JV: You are not your character, and yet so many people assume otherwise. What do you see as being the greatest difference(s) in your personality as compared to Eddie’s – and if you could acquire one trait of his, which would it be and why?
KO: As far as our differences, I see Eddie as a real braggart, and I’m not one. The other big difference between us is that Eddie was a slacker – before there even was such a word by the way. I credit my parents for instilling in me a good work ethic and the sensibility that God serves those best who serve themselves. I don’t really covet any of Eddie’s personality traits, but he and I do share one thing: sensitivity. I consider myself a sensitive person, and deep down Eddie was as well. You didn’t get to see it very much in the episodes, but underneath it all he was. By the way, the episodes where Eddie revealed his vulnerable side were always my favorite to play.
JV: Tell us about your collaboration with Christopher J. Lynch. How did his storytelling prowess enhance the manuscript – and what did you find to be the key(s) to a pleasant and productive working relationship?
KO: Chris and I had a very comfortable and trusting relationship. As I stated earlier, if I told him something wasn’t going in the book, I knew I could trust him to not include it. Some writers do not operate that way. Because of this, Chris and I and our families have become very close. As far as Chris’ writing, it’s what actually sold me on the idea of having him write my life story. Along with the pitch letter he sent to me about doing my biography, he also included a copy of one of his crime novels. The book is called “One Eyed Jack,” and it’s about a professional blackmailer who gets in over his head. Let me tell you, I normally don’t read fiction, but I couldn’t put the book down! It’s so good in fact; it’s in pre-production to be adapted into a feature length film.
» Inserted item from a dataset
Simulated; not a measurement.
{"material": "Fm-3m ThO₂(111) on P4/nmm LaSF(001)", "family": "junctions of semiconductors and insulators", "design": {"substrate": "LaSF", "film": "ThO2", "fit": 1}, "method": "One abrupt interface between two stoichiometric slabs in vacuum, at 0 K, with the film strained to the substrate. Indices are on the axes of each space group's standard setting. Each crystal was relaxed beforehand in r²SCAN+rVV10 in VASP. The learned potential PET-MAD ranked its faces and endings, and with D3 chose the arrangement, and but for magnetic metals and some other magnets set the film's thinning and inner displacements and each slab's far face, which DFT holds as they are. r²SCAN+rVV10 in our DFT code (PAW, 480 eV, dipole correction) relaxed up to 6 Å on each side of the interface, and the same atoms of each slab alone, for up to three pairs of endings. The values are those of the pair with the highest work of separation less the cost of its two cuts, which is the potential's less what the bare slabs gain in DFT. Band edges are those of the unstrained bulk crystals in HSE06, plus any spin–orbit shift from r²SCAN in VASP, lined up by the atoms' potentials in each slab's middle, and followed to the interface along any field there.", "check_against_measurements": {"summary": "The valence offsets were compared with published measurements on 103 pairs, whatever face was measured, and the conduction offsets on 40, many of them derived from measured gaps. They were 0.91 and 0.93 eV off (root mean square). Half of the valence offsets were within 0.38 eV, but 19 missed by over 1 eV, and the worst by 3.9 eV. Sorted afterwards, those with a face that is said to be made neutral by a partly filled plane, or with a warning of a field, did no better than predicting no change, and those with a gap of over 6 eV were about 1.2 eV off. The work and the dipole are unchecked. About a fifth of the library was added after this comparison: most of its magnets, ordered alloys and semimetals, every crystal of over 24 atoms, and those with Pr, Nd or a noble gas.", "properties": {"valence offset": {"bar": "missed, with a mean error in a change of 0.92 eV, against a bar of 0.35 and 1.76 for predicting no change", "least_change_taken_as_resolved": "0.95 eV"}, "conduction offset": {"bar": "missed, with a mean error in a change of 0.70 eV, against a bar of 0.35 and 1.42 for predicting no change", "least_change_taken_as_resolved": "0.95 eV"}}}, "known_limit": "Our DFT code often warns that a k-mesh, which is shifted off Γ, lacks the crystal's symmetry. For 107 bulk crystals with that warning, the HSE06 gaps were within 0.1 eV of VASP's. Its effect on the slabs is untested.", "warnings": ["Nothing tests how far the two crystals would react in time, or whether this interface could be grown. Other faces, endings or oxygen contents can give very different values."], "substrate": {"formula": "LaSF", "space_group": "P4/nmm", "lattice_lengths_A": [4.039, 4.039, 6.932], "face": "(001)", "cells_in_the_ending": 1, "outer_planes_before_relaxing": "S, La at 0.8 Å, F₂ at 2.4 Å", "on_the_relaxed_bare_face": "each element's outermost atom lies at a depth of 0.0 Å for S, 0.9 Å for La and 2.5 Å for F", "hse06_gap_eV": 2.35, "r2scan_rvv10_gap_without_spin_orbit_coupling_eV": 1.82, "spin_orbit_coupling_included": true, "bare_ionisation_energy_eV": 7.01, "bare_electron_affinity_eV": 4.66}, "film": {"formula": "ThO2", "space_group": "Fm-3m", "lattice_lengths_A": [5.59, 5.59, 5.59], "face": "(111)", "cells_in_the_ending": 1, "outer_planes_before_relaxing": "O, Th at 0.8 Å, O at 1.6 Å", "on_the_relaxed_bare_face": "each element's outermost atom lies at a depth of 0.0 Å for O and 0.8 Å for Th", "note": "The lattice lengths are the unstrained crystal's, and the bare levels the strained film's.", "hse06_gap_eV": 6.03, "r2scan_rvv10_gap_without_spin_orbit_coupling_eV": 4.88, "spin_orbit_coupling_included": true, "bare_ionisation_energy_eV": 6.93, "bare_electron_affinity_eV": 0.9}, "fit": "6 cells of ThO₂(111) on 5 of LaSF(001), with [10-1] along [100], in 81.6 Å² and 198 atoms; the film is strained by +2.2% and −1.7% in the plane and −0.1% along its normal", "values": {"valence_offset_eV": -1.03, "conduction_offset_eV": 2.65, "work_of_separation_J_per_m2": 0.56, "shortest_distance_across_A": 2.27, "interface_dipole_eV": -1.11, "alignment": "straddling (type I), with the lower conduction edge in LaSF and the higher valence edge in LaSF"}, "standard_errors": {}, "definitions": {"valence_offset_eV": "The film's valence edge less the substrate's.", "conduction_offset_eV": "The film's conduction edge less the substrate's.", "work_of_separation_J_per_m2": "The energy to part the interface into two relaxed slabs, with the film still strained.", "shortest_distance_across_A": "The shortest distance between an atom of the substrate and one of the film.", "interface_dipole_eV": "How far joining raises the film's levels against the substrate's, from where a common vacuum level puts them."}, "search": ["the learned potential PET-MAD, with D3's dispersion, relaxed 32 placings, and has a work of separation of 0.56 J/m² for this one", "LaSF ends, before relaxing and in one cell of its face, in S, La at 0.8 Å, F₂ at 2.4 Å", "ThO₂ ends, before relaxing and in one cell of its face, in O, Th at 0.8 Å, O at 1.6 Å"], "other_endings": [], "bonding": "shortest distance across 2.27 Å (O–La, the film's atom first); contacts within 1.17 times their covalent radii and 0.7 Å of both atoms' shortest: O–La 2.5 per nm² at 2.27–2.51 Å, Th–S 6.1 per nm² at 3.04–3.63 Å, Th–La 1.2 per nm² at 4.24 Å", "structure": {"cell_A": [[4.039, 0.0, 0.0], [0.0, 20.193, 0.0], [0.0, 0.0, 51.84]], "symbols": "S La F F La S S La F F La S S La F F La S S La F F La S S La F F La S S La F F La S S La F F La S S La F F La S S La F F La S S La F F La S S La F F La S S La F F La S S La F F La S S La F F La S S La F F La S O Th O O Th O O Th O O Th O O Th O O Th O O Th O O Th O O Th O O Th O O Th O O Th O O Th O O Th O O Th O O Th O O Th O O Th O O Th O O Th O O Th O O Th O O Th O O Th O O Th O O Th O O Th O O Th O O Th O O Th O O Th O O Th O O Th O O Th O O Th O O Th O", "substrate_atoms": 90, "positions_from_the_learned_potential_A": [[2.02, 0.0, 6.58], [0.0, 2.01, 7.47], [0.01, 20.19, 9.09], [2.02, 2.02, 9.09], [2.02, 20.19, 10.7], [0.0, 2.02, 11.52], [2.02, 0.0, 13.62], [0.0, 2.02, 14.45], [0.0, 0.0, 16.04], [2.02, 2.02, 16.04], [2.02, 0.0, 17.63], [0.0, 2.02, 18.45], [2.02, 0.0, 20.56], [4.04, 2.05, 21.35], [0.0, 0.02, 22.91], [2.02, 2.06, 22.99], [2.02, 0.04, 24.39], [0.01, 1.92, 25.47], [2.02, 4.04, 6.58], [0.0, 6.05, 7.47], [0.01, 4.03, 9.09], [2.02, 6.05, 9.09], [2.02, 4.04, 10.7], [0.0, 6.06, 11.52], [2.02, 4.04, 13.62], [0.0, 6.06, 14.45], [0.0, 4.04, 16.04], [2.02, 6.06, 16.04], [2.02, 4.04, 17.63], [0.0, 6.06, 18.45], [2.02, 4.04, 20.56], [4.03, 6.02, 21.38], [4.02, 4.01, 23.04], [1.99, 6.05, 23.01], [1.9, 4.0, 24.76], [3.98, 6.02, 25.46], [2.02, 8.08, 6.58], [0.0, 10.09, 7.47], [0.01, 8.07, 9.09], [2.02, 10.09, 9.09], [2.02, 8.08, 10.7], [0.0, 10.1, 11.52], [2.02, 8.08, 13.62], [0.0, 10.1, 14.45], [0.0, 8.08, 16.04], [2.02, 10.1, 16.04], [2.02, 8.08, 17.63], [0.0, 10.1, 18.45], [2.02, 8.08, 20.56], [4.03, 10.09, 21.3], [4.01, 8.05, 22.98], [1.98, 10.08, 22.96], [1.98, 8.06, 24.46], [3.91, 10.04, 25.46], [2.02, 12.12, 6.58], [0.0, 14.13, 7.47], [0.01, 12.11, 9.09], [2.02, 14.13, 9.09], [2.02, 12.11, 10.7], [0.0, 14.14, 11.52], [2.02, 12.12, 13.62], [0.0, 14.14, 14.45], [0.0, 12.12, 16.04], [2.02, 14.14, 16.04], [2.02, 12.12, 17.63], [0.0, 14.14, 18.45], [2.02, 12.12, 20.56], [0.03, 14.18, 21.4], [0.02, 12.09, 22.97], [2.11, 14.11, 22.98], [2.05, 12.11, 24.45], [0.22, 14.05, 25.46], [2.02, 16.16, 6.58], [0.0, 18.17, 7.47], [0.01, 16.15, 9.09], [2.02, 18.17, 9.09], [2.02, 16.15, 10.7], [0.0, 18.17, 11.52], [2.02, 16.15, 13.62], [0.0, 18.17, 14.45], [0.0, 16.15, 16.04], [2.02, 18.17, 16.04], [2.02, 16.15, 17.63], [0.0, 18.17, 18.45], [2.02, 16.15, 20.56], [0.01, 18.15, 21.37], [0.03, 16.22, 23.11], [2.02, 18.19, 23.02], [2.05, 16.26, 24.85], [4.03, 18.44, 25.52], [1.27, 8.36, 45.26], [3.29, 7.22, 44.53], [1.27, 6.11, 43.69], [3.29, 7.18, 42.19], [1.27, 6.07, 41.37], [1.27, 8.31, 40.56], [1.27, 6.05, 38.94], [1.27, 8.3, 38.14], [3.29, 7.19, 37.33], [1.27, 8.29, 35.72], [3.29, 7.18, 34.92], [1.27, 6.07, 34.11], [3.29, 7.12, 32.53], [1.27, 5.99, 31.69], [1.27, 8.22, 30.92], [1.26, 5.9, 29.3], [1.24, 8.3, 28.63], [3.21, 7.26, 28.0], [3.29, 4.99, 45.26], [1.27, 3.85, 44.53], [3.29, 2.75, 43.69], [1.27, 3.81, 42.19], [3.28, 2.7, 41.37], [3.29, 4.95, 40.56], [3.29, 2.68, 38.94], [3.29, 4.93, 38.14], [1.27, 3.82, 37.33], [3.29, 4.92, 35.72], [1.27, 3.81, 34.92], [3.29, 2.7, 34.11], [1.26, 3.71, 32.45], [3.28, 2.66, 31.62], [3.28, 4.94, 30.88], [3.34, 2.79, 29.23], [3.31, 5.0, 28.41], [1.53, 3.82, 27.36], [1.27, 1.63, 45.26], [3.29, 0.49, 44.53], [1.27, 19.58, 43.69], [3.29, 0.45, 42.19], [1.27, 19.53, 41.37], [1.27, 1.58, 40.56], [1.27, 19.51, 38.94], [1.27, 1.57, 38.14], [3.29, 0.46, 37.33], [1.27, 1.56, 35.72], [3.29, 0.45, 34.92], [1.27, 19.53, 34.11], [3.27, 0.46, 32.47], [1.22, 19.48, 31.63], [1.27, 1.49, 30.69], [1.14, 19.16, 29.16], [1.2, 1.61, 28.36], [3.11, 0.42, 27.97], [3.29, 18.46, 45.26], [1.27, 17.31, 44.53], [3.29, 16.21, 43.69], [1.27, 17.28, 42.19], [3.28, 16.16, 41.37], [3.29, 18.41, 40.56], [3.29, 16.14, 38.94], [3.29, 18.4, 38.14], [1.27, 17.29, 37.33], [3.29, 18.39, 35.72], [1.27, 17.27, 34.92], [3.29, 16.16, 34.11], [1.24, 17.27, 32.48], [3.3, 16.15, 31.66], [3.2, 18.44, 30.88], [3.43, 16.24, 29.33], [3.13, 18.33, 28.41], [1.86, 16.62, 27.11], [1.27, 15.09, 45.26], [3.29, 13.95, 44.53], [1.27, 12.84, 43.69], [3.29, 13.91, 42.19], [1.27, 12.8, 41.37], [1.27, 15.04, 40.56], [1.27, 12.78, 38.94], [1.27, 15.03, 38.14], [3.29, 13.92, 37.33], [1.27, 15.02, 35.72], [3.29, 13.91, 34.92], [1.27, 12.8, 34.11], [3.3, 13.92, 32.52], [1.28, 12.78, 31.72], [1.32, 15.03, 30.87], [1.24, 12.67, 29.46], [1.25, 14.87, 28.5], [3.21, 13.79, 28.15], [3.29, 11.72, 45.26], [1.27, 10.58, 44.53], [3.29, 9.48, 43.69], [1.27, 10.54, 42.19], [3.28, 9.43, 41.37], [3.29, 11.68, 40.56], [3.29, 9.41, 38.94], [3.29, 11.67, 38.14], [1.27, 10.55, 37.33], [3.29, 11.66, 35.72], [1.27, 10.54, 34.92], [3.29, 9.43, 34.11], [1.27, 10.49, 32.53], [3.28, 9.38, 31.76], [3.28, 11.64, 30.99], [3.31, 9.38, 29.49], [3.32, 11.56, 28.65], [1.34, 10.48, 28.03]], "relaxed_positions_A": [[2.02, 0.0, 6.58], [0.0, 2.01, 7.47], [0.01, 20.19, 9.09], [2.02, 2.02, 9.09], [2.02, 20.19, 10.7], [0.0, 2.02, 11.52], [2.02, 0.0, 13.62], [0.0, 2.02, 14.45], [0.0, 0.0, 16.04], [2.02, 2.02, 16.04], [2.02, 0.0, 17.63], [0.0, 2.02, 18.45], [2.02, 0.0, 20.56], [4.04, 2.05, 21.38], [0.01, 0.02, 22.9], [2.03, 2.05, 22.98], [2.04, 0.04, 24.41], [0.02, 1.92, 25.44], [2.02, 4.04, 6.58], [0.0, 6.05, 7.47], [0.01, 4.03, 9.09], [2.02, 6.05, 9.09], [2.02, 4.04, 10.7], [0.0, 6.06, 11.52], [2.02, 4.04, 13.62], [0.0, 6.06, 14.45], [0.0, 4.04, 16.04], [2.02, 6.06, 16.04], [2.02, 4.04, 17.63], [0.0, 6.06, 18.45], [2.02, 4.04, 20.56], [4.03, 6.01, 21.4], [4.03, 4.01, 23.01], [2.0, 6.05, 22.98], [1.89, 3.99, 24.81], [4.01, 6.05, 25.43], [2.02, 8.08, 6.58], [0.0, 10.09, 7.47], [0.01, 8.07, 9.09], [2.02, 10.09, 9.09], [2.02, 8.08, 10.7], [0.0, 10.1, 11.52], [2.02, 8.08, 13.62], [0.0, 10.1, 14.45], [0.0, 8.08, 16.04], [2.02, 10.1, 16.04], [2.02, 8.08, 17.63], [0.0, 10.1, 18.45], [2.02, 8.08, 20.56], [4.03, 10.09, 21.32], [4.02, 8.05, 22.95], [1.98, 10.07, 22.93], [2.01, 8.05, 24.44], [3.92, 10.02, 25.41], [2.02, 12.12, 6.58], [0.0, 14.13, 7.47], [0.01, 12.11, 9.09], [2.02, 14.13, 9.09], [2.02, 12.11, 10.7], [0.0, 14.14, 11.52], [2.02, 12.12, 13.62], [0.0, 14.14, 14.45], [0.0, 12.12, 16.04], [2.02, 14.14, 16.04], [2.02, 12.12, 17.63], [0.0, 14.14, 18.45], [2.02, 12.12, 20.56], [0.03, 14.18, 21.43], [0.02, 12.08, 22.95], [2.1, 14.1, 22.96], [2.05, 12.1, 24.45], [0.2, 14.03, 25.42], [2.02, 16.16, 6.58], [0.0, 18.17, 7.47], [0.01, 16.15, 9.09], [2.02, 18.17, 9.09], [2.02, 16.15, 10.7], [0.0, 18.17, 11.52], [2.02, 16.15, 13.62], [0.0, 18.17, 14.45], [0.0, 16.15, 16.04], [2.02, 18.17, 16.04], [2.02, 16.15, 17.63], [0.0, 18.17, 18.45], [2.02, 16.15, 20.56], [0.0, 18.15, 21.39], [0.03, 16.21, 23.08], [2.02, 18.18, 23.01], [2.03, 16.27, 24.86], [4.03, 18.43, 25.49], [1.24, 8.37, 45.26], [3.26, 7.22, 44.53], [1.24, 6.12, 43.69], [3.26, 7.19, 42.18], [1.24, 6.07, 41.37], [1.24, 8.32, 40.55], [1.24, 6.05, 38.94], [1.24, 8.31, 38.14], [3.26, 7.2, 37.33], [1.24, 8.3, 35.72], [3.26, 7.18, 34.91], [1.24, 6.07, 34.11], [3.26, 7.14, 32.52], [1.24, 6.02, 31.69], [1.24, 8.24, 30.91], [1.23, 5.93, 29.27], [1.2, 8.33, 28.59], [3.16, 7.28, 27.94], [3.26, 5.0, 45.26], [1.24, 3.86, 44.53], [3.26, 2.75, 43.69], [1.24, 3.82, 42.18], [3.26, 2.71, 41.37], [3.26, 4.95, 40.55], [3.26, 2.69, 38.94], [3.26, 4.94, 38.14], [1.24, 3.83, 37.33], [3.26, 4.93, 35.72], [1.24, 3.82, 34.91], [3.26, 2.71, 34.11], [1.24, 3.73, 32.44], [3.26, 2.68, 31.62], [3.25, 4.94, 30.87], [3.34, 2.78, 29.19], [3.27, 5.03, 28.41], [1.56, 3.83, 27.29], [1.24, 1.63, 45.26], [3.26, 0.49, 44.53], [1.24, 19.58, 43.69], [3.26, 0.45, 42.18], [1.24, 19.53, 41.37], [1.24, 1.59, 40.55], [1.24, 19.51, 38.94], [1.24, 1.58, 38.14], [3.26, 0.46, 37.33], [1.24, 1.57, 35.72], [3.26, 0.45, 34.91], [1.24, 19.54, 34.11], [3.25, 0.47, 32.46], [1.21, 19.5, 31.64], [1.25, 1.51, 30.69], [1.13, 19.21, 29.11], [1.18, 1.6, 28.34], [3.08, 0.42, 27.87], [3.26, 18.46, 45.26], [1.24, 17.32, 44.53], [3.26, 16.22, 43.69], [1.24, 17.28, 42.18], [3.26, 16.17, 41.37], [3.26, 18.41, 40.55], [3.26, 16.15, 38.94], [3.26, 18.4, 38.14], [1.24, 17.29, 37.33], [3.26, 18.39, 35.72], [1.24, 17.28, 34.91], [3.26, 16.17, 34.11], [1.22, 17.29, 32.47], [3.27, 16.16, 31.67], [3.19, 18.46, 30.86], [3.39, 16.24, 29.32], [3.13, 18.35, 28.39], [1.83, 16.63, 27.09], [1.24, 15.1, 45.26], [3.26, 13.95, 44.53], [1.24, 12.85, 43.69], [3.26, 13.92, 42.18], [1.24, 12.8, 41.37], [1.24, 15.05, 40.55], [1.24, 12.78, 38.94], [1.24, 15.04, 38.14], [3.26, 13.93, 37.33], [1.24, 15.03, 35.72], [3.26, 13.92, 34.91], [1.24, 12.8, 34.11], [3.27, 13.93, 32.51], [1.25, 12.79, 31.73], [1.28, 15.04, 30.88], [1.22, 12.7, 29.43], [1.21, 14.87, 28.52], [3.19, 13.81, 28.09], [3.26, 11.73, 45.26], [1.24, 10.59, 44.53], [3.26, 9.49, 43.69], [1.24, 10.55, 42.18], [3.26, 9.44, 41.37], [3.26, 11.68, 40.55], [3.26, 9.42, 38.94], [3.26, 11.67, 38.14], [1.24, 10.56, 37.33], [3.26, 11.66, 35.72], [1.24, 10.55, 34.91], [3.26, 9.44, 34.11], [1.24, 10.5, 32.53], [3.26, 9.4, 31.75], [3.26, 11.66, 30.98], [3.28, 9.41, 29.45], [3.29, 11.59, 28.62], [1.32, 10.52, 27.96]], "largest_force_eV_per_A": 0.069}, "run_times": ["structure search with the learned potential PET-MAD and D3 (198 atoms): 419 s on 16 vCPUs (AMD EPYC).", "r²SCAN+rVV10 potentials and edges of a bulk crystal in our DFT code, 2 runs (3 to 6 atoms): 4 to 9 s each on 16 vCPUs (AMD EPYC, Intel Xeon).", "HSE06 band edges of a bulk crystal in our DFT code, 2 runs (3 to 6 atoms): 6 to 19 s each on 16 vCPUs (AMD EPYC, Intel Xeon).", "r²SCAN+rVV10 relaxation of a slab in our DFT code, 3 runs (90 to 198 atoms): 43 to 1,050 s each on 16 vCPUs (AMD EPYC, Intel Xeon).", "r²SCAN+rVV10 single point of a slab in our DFT code, 3 runs (90 to 198 atoms): 94 to 453 s each on 16 vCPUs (Intel Xeon)."]}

JV: The entertainment industry has been something of a family affair for you and yours. What do you believe to be the common misconceptions about the business – and to what do you credit your family’s ability to avoid the dark side of fame?
KO: As far as misconceptions, first of all, none of us got rich by doing the Leave it to Beaver series. These were the days when we got residuals for only six reruns – then we were done. By 1966, none of us were getting a dime more for doing the series. It’s also not glamorous. Sure, you have moments where you do appearances and people recognize you and you get fan letters, but that’s after you’ve put in long days rehearsing, filming and for us kids – going to school on the set. What kept me from falling into the “dark side” of the industry as you say, came down to what it always does for people: I had great parents, and they trained me well and instilled great values in me. They also taught me common sense about money and that I couldn’t count on the good fortune of doing a show forever. Therefore, I never spent money I didn’t have and didn’t end up destitute like other child actors. And I’m proud to tell you that these values have not been lost on people who have read “Eddie.” I get so many fan letters from people who have read the book and they are so grateful to read about someone who was part of the “Hollywood Scene” who wasn’t sleeping with everyone in town, and who hasn’t been married sixteen times, and who didn’t get addicted to drugs or get in trouble with the law. To them it’s refreshing. And you know what; it’s refreshing to me as well, and I’m glad that I could share it with them.
With thanks to Ken Osmond for his generosity of time and thought and to Christopher J. Lynch for facilitating this interview.